COS 19-9
Tracking the fate of Arctic carbon: Will Arctic shrub expansion result in a loss or gain of soil carbon?

Monday, August 10, 2015: 4:20 PM
348, Baltimore Convention Center
Laurel Lynch, Natural Resource Ecology Laboratory, Colorado State University, Fort Collins, CO
Megan Machmuller, Natural Resource Ecology Laboratory, Colorado State University, Fort Collins, CO
Matthew Wallenstein, ESS, Colorado State University, Fort Collins, CO
M. Francesca Cotrufo, Natural Resource Ecology Laboratory, Colorado State University, Fort Collins, CO
Eldor Paul, Colorado State University, Fort Collins, CO

Northern circumpolar soils cover 16% of the total land surface area yet account for nearly 50% of the estimated global organic carbon (C) pool. Unprecedented rates of warming may convert the Arctic from a net sink to net source of atmospheric C as soil organic matter (SOM) decomposes more rapidly. Additionally, the abundance of woody shrubs is projected to increase as the climate warms, potentially increasing the total amount of labile C added to the system. Our ability to predict the response of arctic C cycling is limited by significant uncertainties in our understanding of processes that may counteract or enhance SOM loss and how this may vary with vegetation shifts. Our research objective is to improve our mechanistic understanding of the effects of labile C inputs into Arctic tundra soils.
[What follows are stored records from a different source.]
DFT results

Task: estimate the mBJ result for O8PbSn5 (space group P-1, no. 2).
Answer: electron band mass 1.05 m_0

Task: estimate the MACE-MPA-0 (machine-learned potential) result for a Nb_i[0] center in Ba3MgNbO9Ta (space group P3m1, no. 156) (supercell size: 30 atoms, reference: pure elements) (remark: doubtful).
Answer: E_form 6.42 eV

Q: What does GGA-PBEsol give for the (11-20) surface of CdAl4Sb4S (space group R3m) (4.3 Å film)?
A: The calculated minimum direct band gap is 1.725 eV.

Q: What does PET-OMat-S (machine-learned potential) give for FeNi2Rh (space group I4/mmm, no. 139)?
A: The softest optical mode frequency at q = 0 (negative if unstable) is 172.9 cm^-1.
First-principles data

## Y3ZnIn2Al3 (P-62m)
SevenNet-l3i5 (machine-learned potential) results
C44: 30.98 GPa
ν_VRH: 0.346
longitudinal sound speed in the polycrystalline material: 4.298 km s⁻¹
transverse sound velocity vt of the polycrystalline aggregate: 2.083 km s⁻¹
elastic Debye temperature θD: 247.4 K

## Co4Pd3Pt (I4/mmm)
r2SCAN meta-GGA results
density of states within about 0.4 eV of the Fermi energy: 0.857 states/eV per atom
spin polarization ratio near the Fermi energy: -68.90 %
highest Γ-point phonon frequency of the simulation cell: 256.0 1/cm
largest local magnetic moment (spin contribution): 2.202 μ_B

## ScInSSe (R3m)
SevenNet-0 (machine-learned potential) results
remark: without LO-TO splitting
top zone-centre optical mode: 258 1/cm

## Y8Ru2CoNi (P422)
MACE-MPA-0 (machine-learned potential) results
formation enthalpy: -0.24 eV per atom

## Hf3As4 (I-43d)
HSE06 hybrid DFT results
volume per atom: 19.0 Å^3/atom

## Ti4C5 (I4/m)
DFT (PBEsol) results
softest optical mode frequency at q = 0 (negative if unstable): 275.4 1/cm

## Li2BaGeSe2S2 (Fmm2)
DFT (PBEsol) results
bulk modulus K: 39 GPa

## h-ZrRuP
r2SCAN meta-GGA results
volume per atom: 15.2 Å^3/atom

Calculated properties

1. monoclinic C₁₇H₁₆BrNO [#4]: r²SCAN+rVV10 enthalpy of formation -0.1 eV atom⁻¹
2. tetragonal MgPd₄Zn₂Ga [#123]: DFT-r2SCAN enthalpy of formation -0.6 eV atom⁻¹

We added isotopically enriched 13C-glucose to soils dominated by two dominant arctic vegetation: Betula nana, a woody dwarf birch species, and Eriophorum vaginatum, a ubiquitous tussock-forming sedge. We hypothesized labile C additions would stimulate loss of native SOM from soils under Betula nana vegetation more than Eirophorum vaginatum. We measured 13CO2 efflux within the first two weeks and one month following C additions. We will measure 13C-glucose incorporation to microbial biomass using chloroform direct fumigation and will trace the remainder of our label into soil pore space, heavy, and light soil fractions using GC-IRMS and solid-state 13C-NMR following SPT density flotation.


Preliminary results indicate greater respiration and 13C-glucose utilization by E. vaginatum with no short-term native SOM loss by either vegetation type. Overall, only ~10% of 13C-glucose was measured in CO2 efflux, and no priming was observed beneath either vegetation type. Our 13COefflux results suggest new inputs of labile carbon will not result in an immediate destabilization of native soil organic matter. Our future plans are to track the remaining C into soil pools and microbial biomass.